Prime Minister Recep Tayyip Erdogan, who earlier signalled tougher measures against the rebels after the holy Muslim month of Ramadan, said after Wednesday's attack that the government had "run out of patience".
Last year, Ankara launched a cautious, low-profile bid for a dialogue with the Kurds, seeking to cajole the PKK into permanently laying down its arms.
State officials held direct meetings with Abdullah Ocalan, the jailed leader of the group, in his prison cell on Imrali island in the Sea of Marmara, but the process has so far failed to produce any visible results.
Erdogan has toughened his tone against rebels and Kurdish politicians since his campaign for general elections in June that he won in a landslide for a straight third term in office.
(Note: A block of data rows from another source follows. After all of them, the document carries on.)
- CuSi3As2PIr2 (P-3), neutral vacant Cu site (Vac_Cu), Cu-rich: ML-DFT-r2SCAN defect formation energy 1.0 eV
- Al(NO3)2F (Cmcm): ML-DFT-r2SCAN shear modulus 17 GPa
- P-4m2 InGaP2(100) [zincblende (110)] on I4/mmm Rb2CaH4(001): ML-r2SCAN+rVV10 with HSE06 band edges valence offset (film less substrate) 1.6 eV
- tetragonal SnO2(110) on top of orthorhombic GeSe(001): ML-r2SCAN+rVV10 with HSE06 band edges valence offset (film less substrate) -3.0 eV
- KCa2(BO3)Cl2 (R32), vacant B site (Vac_B): ML-DFT-HSE06 (remark: further charges may be stable) transition level above valence band (+1/0) 2.2 eV
- amorphous Mg68Li22Si10 oxide: ML-r2SCAN+rVV10 (remark: a learned potential made the glass) Young's modulus 109 GPa
- Au3Sn5P6 (I-43m), Ba on Au's site: ML-DD-RSH-CAM (remark: further charges may be stable) transition level above valence band (+1/0) 0.5 eV
- glassy P-H (35 at.% H, balance P, 2.136 g/cc): ML-r2SCAN+rVV10 (remark: a learned potential made the glass) Young's modulus 60 GPa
Output of a DFT surrogate for possibly hypothetical materials.

Calculations on the (100) surface of Nb7V3C5O2 (Fmm2) with ML-r2SCAN yield a vacuum work function of 3.66 eV.

With ML-r2SCAN, we obtain for ZrCoCa3O6 (R-3c) a compression modulus of 123 GPa.

Calculations on neutral V_Ce in WZnCeNaO6 (P21) (Ce-rich limit) with ML-r2SCAN+U yield a formation enthalpy of 6.81 eV.

Calculations on Lu2YC (P63mc) with ML-r2SCAN yield a predicted band gap Eg of 0.00 eV.

With ML-r2SCAN, we obtain for MgNi4Zn (Cmmm) a predicted band gap Eg of 0.00 eV.

With ML-r2SCAN, we obtain for glassy Fe-Ni-B-Ta (18 at.% Ni, 12 at.% B and 10 at.% Ta, balance Fe) (remark: a learned potential made the glass) an E_form of 0.04 eV per atom.

Calculations on KNa2Tl3Cl6 (C2/m) with ML-r2SCAN+rVV10 yield an average electron effective mass of 0.58 m_e.

Calculations on Al4Cu2Pd (I4/mmm) with ML-r2SCAN yield a compression modulus of 128 GPa.

With ML-r2SCAN, we obtain for a Re3Mg gate electrode on amorphous Al2O3 (remark: a learned potential made the glass) a rigid work of separation of 2.01 J/m².

With ML-r2SCAN, we obtain for SrTePt2CS4 (P21/m) a low-frequency dielectric constant of 14.4.

With ML-r2SCAN+rVV10, we obtain for CuCd2O2Cl2 (I4/mmm) (T = 300 K) an isotopically pure κph of 4.2 W/(m·K).

Calculations on AuPbAg2Nb4Tb(100) surface (Cmc21) with ML-r2SCAN yield a r2SCAN Ead(NH3) of -1.02 eV.

With ML-r2SCAN, we obtain for Y3Al12Ge6Ir2Ru (P3m1) a bare plasma frequency ωpl of 3.03 eV.

Calculations on V2Te2O9(010) surface (Fdd2) with ML-r2SCAN+rVV10 yield a surface energy σ of 0.53 J/m².

With ML-r2SCAN, we obtain for Na5K2(0001) surface (R-3m) a vacuum work function of 2.45 eV.

Calculations on a Nb3Ga gate electrode on amorphous Al2O3 with ML-r2SCAN (remark: a learned potential made the glass; this method failed a lab check) yield a Φm,eff of 3.98 eV.

With ML-r2SCAN+rVV10 with HSE06 band edges, we obtain for a TaSe2 contact to 1L GaTe (remark: this method failed a lab check) a φBn of 1.66 eV.

With ML-r2SCAN with HSE06 band edges, we obtain for In_Cd in Suzuki phase CdNa6Cl8 (remark: further charges may be stable) a trap level Et − Ev (0/1+) of 3.79 eV.

Calculations on a film of TaPd3 on InGaP2(001) with ML-r2SCAN yield an interface energy E_int of 0.43 J/m².

Calculations on CdPrPSe (P3m1) with ML-r2SCAN+rVV10 yield an average electron effective mass of 0.59 m_e.

Calculations on Nd on Ba's site in Ba3SiS5 (Pnma) with an ML model of the study of a defect (r2SCAN+rVV10, against HSE06's band edges, with one trapped carrier's self-interaction removed) (remark: further charges may be stable) yield a ΔHf of the defect at EF = E_VBM + Eg/2 in its most favorable growth limit of 0.15 eV.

Despite offering peace proposals to Ankara, Ocalan last month declared he would end negotiations with the Turkish government, saying that both it and the PKK he leads from prison were using him for their own interests.
Since then his lawyers have not been allowed to visit him in his prison.
Political scientist Nuray Mert said she was not optimistic about the developments and criticized the government for having no set plan for a solution.
"A new atmosphere, a political framework that targets those who want peace or do not think in accordance with the government, is clearly emerging," she said.
The National Security Council (MGK), bringing together top civilian and military officials, voiced support for a tougher stance against the PKK on Thursday.
"No activity which might threaten the indivisible unity of the Turkish nation will be tolerated," the council said, without giving details of measures that might be introduced.
Officials had "started to construct two parallel roads as they made a distinction between struggling against the separatist terror and continuing to take democratisation steps as a state policy," columnist Ismail Kucukkaya wrote Friday in the daily Aksam.
"The terror organisation is pushing for war and aims for more blood to be spilled. It wants a cycle of violence. The government is now taking steps to break that cycle" by means of air strikes, Kucukkaya said.
Kurdish parliamentarian Aysel Tugluk said Kurds had lost their confidence in government.
"The prime minister used his election victory to overpower his opponents. Hopes for a solution have seriously faded," Tugluk said.
Attacks on Kurds in western cities and the ongoing military operations had led to a belief that the government also aims to wipe out the Kurdish political movement, Tugluk said.
More than 40 guerrillas have been killed since the June 12 general elections, despite a ceasefire which the PKK said it would observe unless attacked, according to pro-Kurdish media.
The PKK, listed as a terrorist group by Ankara and much of the international community, took up arms in the Kurdish-majority southeast in 1984, sparking a conflict that has claimed about 45,000 lives.